Working with Byte literals

Question

I'm using the following function to brighten up color values (it's a lambda in my code, but that shouldn't make a differende):

Function ReduceDistanceTo255(ByVal i As Byte) As Byte
    Return i + (255 - i) \ 2
End Function

It won't compile, since the compiler interprets 255 and 2 as integers rather than bytes, making the result of type Integer. Unfortunately, there is no Byte type character, so I cannot just write 255B or something like that.
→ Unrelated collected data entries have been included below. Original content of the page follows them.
Computed values

r2SCAN gives Mg5PtIn (P4/mmm) a net moment of 0.00 μB/atom.
Measurements on Mn3Ge (D0_22, I4/mmm) find a saturation moment per atom of 0.23 μB (298 K, composition Mn3.4Ge). r2SCAN predicts that hexagonal Mn₃Ge (P6₃/mmc, hexagonal) has a net moment of 0.66 μB/atom.
PBEsol gives LuBeAlO₄ (Pnma, orthorhombic) a bulk modulus of 191 GPa.
r2SCAN gives the Sc₃ZrGaSi₂Te(010) surface (Cmcm, orthorhombic) a work function of 3.88 eV.
HSE06 gives Ca₄Ti₃O₁₀ (P2₁/c, monoclinic) a net moment of 0.00 μB/atom.
Experimentally, Cu3VO4 (I-42m) has an optical gap of 1.17 eV (roughly, at an unstated temperature, by diffuse reflectance, on a powder). HSE06 predicts that copper(I) orthovanadate (Cu₃VO₄) (C2/c, monoclinic) has a computed band gap of 2.01 eV.
HSE06 gives Mg₂HfTe₄ (Cmmm, orthorhombic) a computed band gap of 0.66 eV.
r2SCAN+rVV10 gives gallium(III) chloride (GaCl₃) (P-31m, trigonal) a shear modulus of 11 GPa and a Young's modulus of 27 GPa.
r2SCAN predicts that Ca20Si8O33(CO3)3 (P1) has an energy of formation of -3.08 eV/atom.
an estimate of Ce³⁺'s light (PBEsol ΔSCF and a learned potential's force constants, scaled to measurement) gives Rb2Ba2Ca3H12 (R-3) an estimated energy of Ce³⁺'s 5d-4f emission of 2.06 eV.
r2SCAN gives the Ba₃Pt₇Au₈(010) surface (Cmmm, orthorhombic) a surface energy of 1.13 J/m2.
r2SCAN+rVV10 gives Sr₁₂Ca₄BiAs₃Te₁₀ (Pm, monoclinic) a bulk modulus of 36 GPa.
RPBE predicts that the (0001) surface of Ni9Si2As (P-3m1) (slab: large) has an adsorption energy of H2O by RPBE of -0.10 eV, an adsorption energy of NH3 by RPBE of -0.56 eV and an adsorption energy of H2O less that of NH3 by RPBE of 0.46 eV.
band alignment (HSE06, as a correction to r2SCAN+rVV10) gives the Si₅O(AsO₄)₆(10-14) surface (R-3, rhombohedral) (against: CdTe) a barrier for electrons from CdTe by HSE06 at the most stable face of -0.93 eV, a barrier for holes from CdTe by HSE06 at the most stable face of 5.22 eV and a limiting barrier from CdTe by HSE06 of -0.93 eV.
HSE06+D3 predicts that CaSiAs₂ (I-42d, tetragonal) has a volume of 22.6 Å³/atom.
In the lab, Ni2B (tetragonal, I4/mcm) shows a density of 8.05 g/cm³ (theoretical density from lattice). r2SCAN gives dinickel boride (Ni₂B) (Fm-3m, cubic) a density of 7.62 g/cm³, a cohesive energy of 5.42 eV/atom and a states at Fermi level of 0.401 per eV per atom.
an optimally tuned hybrid (PBE-based) predicts that TlIn₅GaO₉F₃ (P1, triclinic) has a tuned share of exact exchange at short range of 21.2 % and a spread of the Wannier function that it's tuned on of 1.27 Å².
r2SCAN gives Ba₂Sr₂CdSc₂HfO₈Te₂ (I-4m2, tetragonal) a volume of 18.3 Å³/atom.
HSE06 gives ScIrS₃ (R-3, rhombohedral) a computed least direct gap of 1.77 eV and a computed band gap with spin-orbit coupling of 1.61 eV.
HSE06 gives Rb₂TeCl₄ (I4/mmm, tetragonal) a computed least direct gap of 3.19 eV and a computed band gap with spin-orbit coupling of 3.09 eV.
r2SCAN gives LiSc₆HfTa₂C₆Cl₆ (C2/m, monoclinic) a density of 5.41 g/cm³, an energy above competing phases of -31 meV/atom, a cohesive energy of 6.17 eV/atom and a states at Fermi level of 0.14 per eV per atom.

There are a few obvious workarounds to the problem:

Function ReduceDistanceTo255(ByVal i As Byte) As Byte
    Return i + (CByte(255) - i) \ CByte(2)
End Function

and

Function ReduceDistanceTo255(ByVal i As Byte) As Byte
    Return CByte(i + (255 - i) \ 2)
End Function

and

Function ReduceDistanceTo255(ByVal i As Byte) As Byte
    Dim FF As Byte = 255
    Dim two As Byte = 2

    Return i + (FF - i) \ two
End Function

The first one is just plain ugly and hard to read, because every literal needs to be CByted. The second one performs calculations in integers and then converts the result to Byte, which is OK, but not as elegant as a pure-Byte operation. The third workaround doesn't require CBytes, but it's drawbacks are obvious.

Did I miss some (elegant) fourth option which allows me to do Byte-only-math without cluttering my formula with CBools?

Answer 1

It is specifically mentioned in the Visual Basic Language Specification, chapter 2.4.2:

Annotation > There isn’t a type character for Byte because the most natural character would be B, which is a legal character in a hexadecimal literal.

Well, that's true I guess. "Octet" got voted down too, no doubt. Use Return CByte(...), it is cheaper than ToByte().

Answer 2

How about using constants:

Function ReduceDistanceTo255(ByVal i As Byte) As Byte
  Const bFF As Byte = 255    
  Const b02 As Byte = 2
  Return i + (bFF - i) \ b02
End Function

no conversion, no casting, no extra variables

Answer 3

How about the easy way:

Imports System.Convert

Function ReduceDistanceTo255(ByVal i As Byte) As Byte
    Return ToByte(i + (255 - i) \ 2)
End Function

Edit: I'd prefer this workaround because it would do less casting and it is pretty clear to me what's going on.